* **Work item**
Please answer these from the closing remarks on Caribbean energy:
(a) Which poem by Seamus Heaney does the speaker name?
(b) What objective does the speaker say is within the listeners' reach?
(c) In which city was the meeting originally planned to be held?

* **Passage provided**
A lot of work lies ahead.  I’m not Pollyannaish about this.  I know there’s a lot of work.   But we have a chance.

And I’d like to conclude in the words with -- I was kidding my colleagues earlier today about Irish poets.  And my good friend from Trinidad and Tobago said, you know we have a Nobel laureate.  I’m going to send you his poems.  But there’s an Irish poet Seamus Heaney.  He wrote a poem called “The Cure at Troy.”  And there’s a paragraph -- there’s a stanza in that poem that applies to where I think we all find ourselves today.  He said:

History teaches us don’t hope
on this side of the grave,
but then once in a lifetime,
the longed-for tidal wave of justice can rise up,
and hope and history rhyme.

We’ve got a chance.  We got a chance to make hope and history rhyme here in terms of your economies.  And the single-biggest burden that could be lifted from you right now, economically, is the cost of energy and the dependence that you still have on single suppliers.  That's what we can do.  It can change everything.

And I know all of you I met with today are competent, committed leaders in your country.  You all have the interests of your people at heart.  We share your desire.  We're going to try our best to be the best partner we can possibly be in order to have you reach the objective that is within your reach, energy independence in the Caribbean.

So I thank you all for making the trip here.  I’ll close where I began our early morning meeting.  This meeting was planned for Miami.  But it’s all the fault of Colombia that we're not there.  (Laughter.)  And I want to explain why. The Miss Universe Pageant took place -- (laughter) -- seriously, and all the rooms were taken up.  That's because I guess the Colombians knew they were going to beat the American and end up with the runner-up being an American and Miss Universe being Miss Colombia.  So I understand that.  I understand that.  (Laughter.)  But that's the reason you're in the snow.  That's the reason you're in the snow.  (Laughter.)

Thanks for making the effort to be here.  Love you.  Thank you.  (Applause.)

* **Data provided**
"V", "V", "V", "V", "V", "V", "V", "V", "V", "V", "V", "V", "Mg", "Mg", "Mg", "Mg", "Mg", "Mg", "Mg", "Ag", "Ag", "Ag", "Ag", "Ag", "Ag", "Ag", "Mg", "Mg", "Mg", "Mg", "Mg", "Mg", "Mg", "Ag", "Ag", "Ag", "Ag", "Ag", "Ag", "Ag", "Mg", "Mg", "Mg", "Mg", "Mg", "Mg", "Mg", "Ag", "Ag", "Ag", "Ag", "Ag", "Ag", "Ag", "Mg", "Mg", "Mg", "Mg", "Mg", "Mg", "Mg", "Ag", "Ag", "Ag", "Ag", "Ag", "Ag", "Ag"], "positions_angstrom": [[-0.021, 13.256, 16.375], [-4.319, 10.811, 16.4], [-2.886, 13.263, 16.406], [1.449, 10.8, 16.368], [-2.899, 8.285, 16.372], [-1.488, 10.783, 16.377], [2.887, 8.284, 16.374], [-1.45, 5.829, 16.367], [-0.013, 8.338, 16.354], [4.393, 5.833, 16.369], [0.023, 3.338, 16.379], [1.426, 5.843, 16.361], [-1.421, 15.755, 16.372], [-5.703, 13.312, 16.386], [2.911, 3.392, 16.356], [-4.325, 9.138, 14.26], [-2.882, 11.634, 14.265], [-1.44, 14.128, 14.247], [-2.881, 6.644, 14.241], [-1.446, 9.132, 14.24], [-0.007, 11.627, 14.253], [-1.435, 4.156, 14.263], [-0.0, 6.649, 14.25], [1.44, 9.144, 14.245], [0.017, 1.664, 14.248], [1.447, 4.156, 14.241], [2.888, 6.644, 14.259], [-5.758, 11.638, 14.258], [-4.306, 14.139, 14.26], [4.33, 4.162, 14.244], [0.001, 14.963, 13.131], [-4.317, 12.472, 13.135], [-2.875, 14.966, 13.125], [1.434, 12.466, 13.128], [-2.886, 9.972, 13.13], [-1.443, 12.464, 13.13], [2.883, 9.971, 13.125], [-1.441, 7.476, 13.119], [-0.003, 9.97, 13.123], [4.326, 7.482, 13.133], [0.002, 4.987, 13.127], [1.444, 7.478, 13.129], [5.768, 4.99, 13.125], [1.451, 2.494, 13.125], [2.887, 4.99, 13.123], [-0.001, 13.3, 12.0], [-4.319, 10.808, 12.003], [-2.88, 13.3, 12.001], [1.437, 10.804, 11.997], [-2.885, 8.312, 11.996], [-1.445, 10.806, 11.999], [2.885, 8.31, 12.002], [-1.439, 5.815, 11.997], [-0.0, 8.309, 11.996], [4.325, 5.822, 11.998], [0.003, 3.326, 11.999], [1.444, 5.82, 11.998], [-1.435, 15.797, 11.999], [-5.753, 13.303, 11.999], [2.886, 3.325, 11.996], [-4.32, 9.145, 9.853], [-2.88, 11.639, 9.853], [-1.44, 14.134, 9.853], [-2.88, 6.651, 9.853], [-1.44, 9.145, 9.853], [0.0, 11.639, 9.853], [-1.44, 4.157, 9.853], [0.0, 6.651, 9.853], [1.44, 9.145, 9.853], [0.0, 1.663, 9.853], [1.44, 4.157, 9.853], [2.88, 6.651, 9.853], [-5.76, 11.639, 9.853], [-4.32, 14.134, 9.853], [4.32, 4.157, 9.853], [-0.002, 13.304, 7.694], [-4.322, 10.81, 7.694], [-2.882, 13.304, 7.694], [1.438, 10.809, 7.694], [-2.882, 8.315, 7.694], [-1.442, 10.81, 7.694], [2.878, 8.315, 7.694], [-1.442, 5.821, 7.694], [-0.002, 8.315, 7.694], [4.318, 5.821, 7.694], [-0.002, 3.327, 7.694], [1.438, 5.821, 7.694], [-1.442, 15.798, 7.694], [-5.762, 13.304, 7.694], [2.878, 3.327, 7.694], [-0.002, 14.967, 6.545], [-4.322, 12.473, 6.545], [-2.882, 14.967, 6.545], [1.438, 12.473, 6.545], [-2.882, 9.979, 6.545], [-1.442, 12.473, 6.545], [2.878, 9.979, 6.545], [-1.442, 7.484, 6.545], [-0.002, 9.979, 6.545], [4.318, 7.484, 6.545], [-0.002, 4.99, 6.545], [1.438, 7.484, 6.545], [5.758, 4.99, 6.545], [1.438, 2.496, 6.545], [2.878, 4.99, 6.545], [-4.322, 9.148, 5.5], [-2.882, 11.642, 5.5], [-1.442, 14.136, 5.5], [-2.882, 6.653, 5.5], [-1.442, 9.148, 5.5], [-0.002, 11.642, 5.5], [-1.442, 4.159, 5.5], [-0.002, 6.653, 5.5], [1.438, 9.148, 5.5], [-0.002, 1.665, 5.5], [1.438, 4.159, 5.5], [2.878, 6.653, 5.5], [-5.762, 11.642, 5.5], [-4.322, 14.136, 5.5], [4.318, 4.159, 5.5], [5.636, 11.773, 18.807], [-0.046, 11.385, 18.839], [1.394, 14.1, 18.845], [1.526, 19.37, 18.842], [0.11, 16.706, 18.868], [-4.184, 18.975, 18.848], [4.314, 9.155, 18.9], [1.463, 8.988, 18.536], [2.825, 11.569, 18.605], [4.142, 14.166, 18.534], [-2.69, 16.622, 18.566], [-1.395, 13.969, 18.549], [-1.34, 19.198, 18.587], [-0.001, 21.759, 18.518], [1.381, 6.735, 21.331], [2.011, 10.021, 21.122], [2.73, 13.076, 21.214], [-2.074, 14.715, 21.137], [3.248, 16.291, 20.838], [-1.468, 17.826, 21.171], [-0.697, 20.88, 21.122], [5.316, 13.955, 21.071], [-0.088, 12.614, 21.199], [0.664, 15.447, 21.277], [-4.027, 16.964, 21.084], [1.198, 18.419, 21.292], [-3.273, 20.127, 21.26], [4.575, 10.806, 21.23], [4.908, 12.424, 23.515], [-0.235, 10.643, 23.515], [0.382, 13.85, 23.515], [1.617, 20.263, 23.515], [0.999, 17.056, 23.515], [-3.526, 18.482, 23.515], [4.291, 9.218, 23.515], [1.719, 8.327, 23.515], [2.337, 11.534, 23.515], [2.954, 14.74, 23.515], [-1.572, 16.166, 23.515], [-2.189, 12.959, 23.515], [-0.955, 19.372, 23.515], [-0.338, 22.579, 23.515], [1.411, 6.724, 25.84], [2.028, 9.93, 25.84], [2.645, 13.137, 25.84], [-1.88, 14.562, 25.84], [3.262, 16.344, 25.84], [-1.263, 17.769, 25.84], [-0.646, 20.976, 25.84], [5.216, 14.028, 25.84], [0.074, 12.246, 25.84], [0.691, 15.453, 25.84], [-3.835, 16.878, 25.84], [1.308, 18.66, 25.84], [-3.218, 20.085, 25.84], [4.599, 10.821, 25.84]]}, "work_of_adhesion_is_capped": "The calculated work to part is larger than the metal's own work of cohesion, so the work of adhesion is the latter. The work to part is the interface's, and a margin of under about 0.1 J/m² doesn't settle which would break first.", "notes_on_the_results": {"warnings": ["The first layer's atoms have moved sideways against one another by 0.9 Å in rms, so that layer has turned or rearranged under the rest of the film, and the results are for that structure. In PET-MAD this placing takes 1.92 J/m² to part, against a median of 1.88 for all 16."]}, "run_times": ["search of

* **Your response**
(a) "The Cure at Troy"
(b) Energy independence in the Caribbean
(c) Miami